Journal of Materials Research and Technology (Sep 2022)
Enhanced room temperature fracture toughness of directionally solidified Nbss/Nb5Si3 in situ composites via Rhenium addition
Abstract
Using directional solidification technique, a series of Nb–Si in situ composites with nominal compositions of Nb–16Si–23Ti–4Cr–2Al-2Hf-xRe (x = 0, 0.1, 0.4, 0.6, at.%) were manufactured to investigate the phase constituent, microstructural evolution and room temperature fracture toughness.
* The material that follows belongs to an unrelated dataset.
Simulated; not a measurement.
{"formula": "Ga8SbAs7", "space_group": "F-43m", "property": "point defect", "of": {"defect": "As on Ga's site", "site": ["Ga", "16e", 0.1295, 0.1295, 0.1295]}, "method": {"name": "r²SCAN supercell at one k-point, searched from several starting structures in PBEsol, corrected for its size, and set against HSE06's band edges, with the energies of the states that are stable or nearly so from a larger supercell of 128 atoms", "program": "VASP 6.6.1, with our DFT code for the band edges and the permittivity, and pydefect 0.10.1 for the correction", "known_error": "This sort of defect wasn't checked systematically, but donors' levels deeper than 0.1 eV were 0.4 eV from measured ones on average, and anion vacancies' 0.6 eV; formation energies were 0.5 eV off for Schottky and Frenkel pairs, nearly all in halides, and a like calculation of neutral oxygen vacancies was 0.8 eV off; those tests had no larger supercell."}, "notes": ["Only the nearest neighbours are listed, so longer bonds may be left out. An element's sites are numbered in the order in which the structure lists them.", "The remaining notes are on the crystal's structure and ground state.", "With spin–orbit coupling a gap in r²SCAN is usually too narrow, so it needn't be nearer the real one than the gap without."], "caution": "Some of these results are doubtful; see the notes after them.", "values": {"host_band_gap_eV": 0.91, "stable_charges": [2, 1, 0], "further_charges_may_be_stable": true, "transition_levels": [{"charges": "+2/+1", "above_valence_band_eV": 0.19, "below_conduction_band_eV": 0.72}, {"charges": "+1/0", "above_valence_band_eV": 0.56, "below_conduction_band_eV": 0.35}], "formation_energy_with_fermi_level_at_valence_band_top_eV": {"+2": 1.3, "+1": 1.49, "0": 2.05}, "formation_energy_with_fermi_level_in_mid_gap_eV": 1.95, "growth_for_these_energies": {"favours_the_defect": "most", "chemical_potentials_from_elements_at_0_K_eV": {"As": -0.44, "Ga": -0.47}, "in_equilibrium_with": ["the phases into which the crystal would decompose, in its place", "elemental Sb", "solid GaAs from the Materials Project"]}, "opposite_growth": {"chemical_potentials_from_elements_at_0_K_eV": {"As": -0.91, "Ga": 0.0}, "in_equilibrium_with": ["the phases into which the crystal would decompose, in its place", "elemental Ga", "solid GaSb from the Materials Project"], "adds_to_formation_energy_eV": 0.94}, "unpaired_electrons": {"+2": 0, "+1": 1, "0": 0}, "capture_of_a_carrier": {"charge_before": 0, "captures": "hole", "zero_phonon_line_eV": 0.56, "relaxation_energy_eV": 0.12, "mean_phonon_energy_meV": 23, "huang_rhys_factor": 5.4, "classical_barrier_to_nonradiative_capture_eV": 0.39, "emission_peak_if_radiative_eV": 0.44, "emission_width_at_300_K_eV": 0.19}}, "structure": {"cell": {"a": 11.455}, "sites": [["Ga", "16e", 0.1295, 0.1295, 0.1295], ["Ga", "16e", 0.6247, 0.6247, 0.6247], ["Sb", "4a", 0, 0, 0], ["As", "4b", 0.5, 0.5, 0.5], ["As", "24g", 0.0001, 0.25, 0.25]], "relaxed_in": "r²SCAN", "starting_structure": "an ordered model of a disordered alloy, made by putting other elements into a structure from the Materials Project or the Crystallography Open Database and relaxing it with the learned potential PET-OMat"}, "ground_state": {"method": "r²SCAN", "program": "our DFT code", "energy_above_hull_meV_per_atom": 18, "magnetic_order": "none"}, "notes_on_the_results": {"notes": ["Charges from +2 to 0 were calculated, in a supercell of 64 atoms whose images lie 11.5 Å apart. There, at one mean-value k-point, away from Γ, VASP relaxed 17 defect structures with PBEsol, and then, with r²SCAN, the best at each charge that the defect held. A relaxation stops, often at its first step in the second functional, once it is predicted to gain under 4 meV more in the first or 8 meV in the second, and that gain is counted. One that runs out of steps may have up to 50 meV left. The size correction (after Kumagai and Oba) uses a static permittivity of 13.2, from our DFT code's perturbation theory with r²SCAN. That functional gives this crystal a direct gap of only 0.55 eV, so the permittivity is a rough one, from a coarse k-mesh that avoids the points of high symmetry. Each of two sites of Ga had its own search through the charges. The numbers here are for the site Ga1, on which the defect costs least in r²SCAN, to within 0.05 eV, at a charge of 0.", "Aligned by the mean electrostatic potential, HSE06's valence-band top lies 0.16 eV below r²SCAN's, and its conduction-band bottom 0.23 eV above r²SCAN's, whose gap is 0.53 eV with the supercell's settings. These values leave out spin–orbit coupling, which narrows the ground state's gap by 0.14 eV. Unless it is said below, a deep level stays put while those edges move, so its depth changes by that edge's shift.", "With r²SCAN, VASP also relaxed the states that are stable or nearly so in a larger supercell, of 128 atoms whose images lie 16.2 Å apart, and corrected them likewise. That changed their energies by −0.01 eV at +2, −0.04 eV at +1 and −0.08 eV at 0. The results include those changes, while the structures, the relaxation that follows a capture and any other state's energy are the first cell's. Counting from the valence-band top, the first cell alone gave (+2/+1) at 0.23 eV; (+1/0) at 0.60 eV.", "At a charge of +2, it has 3 As at 2.48 Å and 1 Sb at 2.63 Å, where Ga had 3 As at 2.45 Å and 1 Sb at 2.57 Å. At a charge of +1, with one unpaired electron and 64% of the atoms' spin on four As, it has 3 As at 2.51 to 2.55 Å and 1 Sb at 2.64 Å, where Ga had 3 As at 2.45 Å and 1 Sb at 2.57 Å. At a charge of 0, it has 3 As at 2.55 to 2.61 Å and 1 Sb at 2.65 Å, where Ga had 3 As at 2.45 Å and 1 Sb at 2.57 Å.", "These energies put the crystal 18 meV per atom above its competing phases of other formulas, which is within the functional's error, so it is taken as level with them, which narrows the chemical potentials' range or fixes them.", "At a charge of 0 the defect can capture a hole from the valence-band top, which frees 0.56 eV. The atoms then move, by 2.8 amu^½ Å in mass-weighted distance, and give 0.12 eV to phonons, so the emission peaks at 0.44 eV. By the forces that set off that motion, the phonons' mean energy is 23 meV, and so the Huang–Rhys factor is 5.4. That makes the band 0.12 eV wide at half its height in the cold, and 0.19 eV at 300 K. The two states' parabolas cross 0.39 eV up, which is the classical barrier to capture without light. Any error in HSE06's gap passes into these energies. Stiff modes rule the phonons' mean energy, so the Huang–Rhys factor is a lower bound. In our tests in GaN, this method's emission peaks were 0.15 to 0.9 eV too low.", "No run was made at a negative charge, since the search stops where PBEsol shows no level of the defect's own for more electrons, so such a state isn't ruled out. That near the valence-band top, and at so high a charge, (+2/+1) may not lie in the gap at all, given the error of the correction for the cell's size. Not every starting structure settled in the search for a distortion that traps an electron at a charge of +2, so a lower state at a charge of +1 may have been missed.", "The levels on the other site are only for information, and are from r²SCAN's energies in the first supercell, counted from HSE06's valence-band top. On Ga2 it costs 0.15 eV more in mid-gap, and has (+1/0) at 0.21 eV.", "The remaining notes are on the crystal's structure and ground state.", "Without spin–orbit coupling, a narrow gap in r²SCAN of a compound of Sb, Te, Hg or Tl can be too wide as well as too narrow."]}, "run_times": {"this_property": ["Our DFT code, r²SCAN single point (16 atoms, 3×3×3 k-mesh): 9 s on 4 vCPUs (Intel Xeon Platinum 8488C).", "Our DFT code, HSE06 single point (16 atoms, 4×4×4 k-mesh): 40 s on 16 vCPUs (AMD EPYC).", "Our DFT code, r²SCAN single point with band energies (16 atoms, 4×4×4 k-mesh, bands at 4 k-points): 15 s on 4 vCPUs (Intel Xeon 6975P-C).", "Our DFT code, r²SCAN DFPT permittivity and Born charges with their ground state (16 atoms, 3×3×3 k-mesh): 7.4 min on 4 vCPUs (Intel Xeon Platinum 8175M).", "Our DFT code, r²SCAN DFPT Γ-point phonons with their ground state (16 atoms, 3×3×3 k-mesh): 15 min on 16 vCPUs (AMD EPYC).", "pydefect, finite-size charge corrections, 15 runs: 2 to 4 s each on 4 vCPUs (AMD EPYC), summing to 34 s.", "Its runs, timed or not, include those on the perfect crystal, and any on an element, but not those behind its hull of competing phases."]}}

These four different alloys all consisted of Nbss, αNb5Si3 and γNb5Si3, while Rhenium was primarily partitioned in Nbss matrix. With further addition content of Re, the silicide got refinement firstly, its average size minimized to 4.68 μm in 0.4Re alloy; but that coarsened again in 0.6Re alloy which resulting in the maximum micro-hardness of 1627 HV. The ductile Nbss matrix in 0.4Re alloy exhibited best continuity and its volume fraction rose to 63.1%; that triggered more obvious microcrack, fracture step and crack bifurcation, especially interface decohesion during loading process, thus increasing the room temperature fracture toughness from 8.4 MPa m1/2 to 13.1 MPa m1/2. But the 0.6Re alloy had an adverse effect on room temperature plasticity due to higher proportion and larger size of silicide, then exerted perceptible constraint for ductile Nbss matrix. In order to better optimize the mechanical performance of Nb–Si based alloys, the alloying amount of Rhenium should be properly selected to circumvent its concentration-sensitive effect.